Dear All,
One day this past week, I recalled a fact that re-opened a whole world of new insights for me: covenant.
The notion of covenant is absolutely critical to understanding the Old Testament which is the story of a series of relationships founded on God's initiative in reaching out to 1) the human race in Noah, 2) Abraham and his descendants, 3) the people whom he freed from slavery in Egypt, 4) the heirs to David's kingdom. There is, as well, a 'new and everlasting covenant that is hinted at by the prophet Jeremiah, but we must return to that at another point.
We live in a world and a network of relationships constituted, pretty much, by our choices. Where we live, what our budgetary priorities are, who we hang out with, what apps we use, what car we drive, who gets on our Xmas-card list, what church we attend, and on and on and on …. We even take it for granted that people can choose the national identity of their offspring by giving birth to them in a particular geographical location! And folks are actually choosing the sex of their children and the date of their own death! But a covenant is not the result of our choosing; God creates covenants by his choices.
This, you see, is one of the perks of divinity: before, while and after everything and everyone, God is. There is no fact, phenomenon or feeling that is more real that God; no truth that makes any sense apart from the truth that God is. Thus, when God chooses … someone, something, some course … there are fences and shelters and paths and roadblocks created by that choice. Any other choice finds itself supported by the will and power of God, or condemned, frustrated and doomed to failure by that same choice and power.
Dante says that God is he 'whom to serve is to reign'; and Satan knows that hell is created by a simple I will not serve.
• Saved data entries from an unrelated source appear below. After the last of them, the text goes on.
Values estimated by a neural network for possibly hypothetical materials:

| crystal | functional | remark | result |
|---|---|---|---|
| KSmS2(10-14)/BaZnF4(110) heterostructure, coincidence cell 2 | ML-r2SCAN+rVV10 with HSE06 band edges | 4f levels left out | valence band step from BaZnF4 to KSmS2 3.30 eV |
| P213 OsSi(100) on I4/m Ga2Te5(121) | ML-r2SCAN+rVV10 with HSE06 band edges | - | valence band step from Ga2Te5 to OsSi 0.51 eV |
| Ibam Ba2ZnBi2(010) on R-3m NaYS2(10-14) | ML-r2SCAN+rVV10 with HSE06 band edges | - | valence band step from NaYS2 to Ba2ZnBi2 2.77 eV |
| PbF2(111)/SrGeTeO6(0001) heterostructure | ML-r2SCAN+rVV10 with HSE06 band edges | - | valence band step from SrGeTeO6 to PbF2 -0.62 eV |
| AlN(10-10)/rhombohedral LaAlO3(01-12) heterostructure | ML-r2SCAN+rVV10 with HSE06 band edges | - | valence band step from LaAlO3 to AlN 0.36 eV |
| monoclinic HfZrO4(001) [ferroelectric hafnia (100)]/tetragonal ZrO2(101) heterostructure | ML-r2SCAN+rVV10 with HSE06 band edges | - | valence band step from ZrO2 to HfZrO4 0.06 eV |
| YCrO3(100)/MgB4(101) heterostructure | ML-r2SCAN+rVV10 with HSE06 band edges | - | valence band step from MgB4 to YCrO3 -3.17 eV |
| Cmc21 Cs2Se3(110) on Imma Zn2SnO4(001) [spinel (100)], fit 2 | ML-r2SCAN+rVV10 with HSE06 band edges | - | valence band step from Zn2SnO4 to Cs2Se3 1.51 eV |
| Te2SO7(010)/TiO2(100) (P42/mnm) heterostructure, coincidence cell 3 | ML-r2SCAN+rVV10 with HSE06 band edges | - | valence band step from TiO2 to Te2SO7 -1.92 eV |
| CuCl(110)/Ge2Sb2Te5(0001) heterostructure | ML-r2SCAN+rVV10 with HSE06 band edges | - | valence band step from Ge2Sb2Te5 to CuCl -0.62 eV |
| P63/mmc MoTe2(0001) on P63/mmc AgAlO2(11-20) | ML-r2SCAN+rVV10 with HSE06 band edges | - | valence band step from AgAlO2 to MoTe2 0.71 eV |
| Sb2Se3(100)/ZnAl2Se4(100) heterostructure | ML-r2SCAN+rVV10 with HSE06 band edges | - | valence band step from ZnAl2Se4 to Sb2Se3 1.47 eV |
| Al4C3(0001)/CoAl2O4(111) heterostructure | ML-r2SCAN+rVV10 with HSE06 band edges | - | valence band step from CoAl2O4 to Al4C3 1.29 eV |
| CdGeAs2(101)/ZnPdF6(0001) heterostructure | ML-r2SCAN+rVV10 with HSE06 band edges | - | valence band step from ZnPdF6 to CdGeAs2 3.06 eV |
| As2Te3(201)/Na2HgO2(110) heterostructure | ML-r2SCAN+rVV10 with HSE06 band edges | - | valence band step from Na2HgO2 to As2Te3 1.09 eV |
| P-31m CaSb2O6(11-20) on F-43m InP(111)A, fit 2 | ML-r2SCAN+rVV10 with HSE06 band edges | - | valence band step from InP to CaSb2O6 -3.07 eV |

Q: What does ML-HSE06 give for Rb₃SbSe₄ (No. 62)?
A: The predicted band gap is 2.44 eV.

Task: estimate the ML-HSE06 result for ordered BaSr₀.₅Ca₁.₅P₂(110) (No. 5) (from the bulk band edges).
Answer: ionisation energy 3.34 eV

Properties predicted by machine learning for real and hypothetical materials

La-Mg compound La$_{2}$Mg (P4/mmm, no. 123), (103) face by ML-r2SCAN meta-GGA → E$_{vac}$ − E$_{F}$ 3.13 eV
cubic ScN(100) on a cubic RbCl(100) substrate by ML-r2SCAN+rVV10 with HSE06 band edges → ΔE$_{v}$ (ScN relative to RbCl) 3.82 eV
NbNiZn (P-62m) by ML-r2SCAN meta-GGA → rigidity modulus 77 GPa
crystalline Hf3Nb on amorphous Al2O3 with 2 O/nm² between them by ML-r2SCAN meta-GGA (remark: a learned potential made the glass; this method failed a lab check) → effective work function 3.68 eV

Because we like to expand the spheres of our importance, we try repeatedly to expand the bounds of our freedom (that is what makes the Supremes' doctrine of a right to privacy so attractive and so dangerous). Thus, what we notice about covenants is that they create limits and obligations on us (e.g. the Decalogue or the chosen-ness of the Jews that makes anti-Semitism a sin). What we fail to notice is that they simultaneously create guarantees of Divine favor and approval for those who acknowledge them and who choose to love a covenanting God.
What is really galling, though, is that my taste in people or my 'people sense' is utterly irrelevant in a world where God makes the determining choices. In such a world, a decision to kill, to ignore, to punish, to snub - or, for that matter to choose for my own purpose and advantage - can so easily lead me down the path of being at odds with God!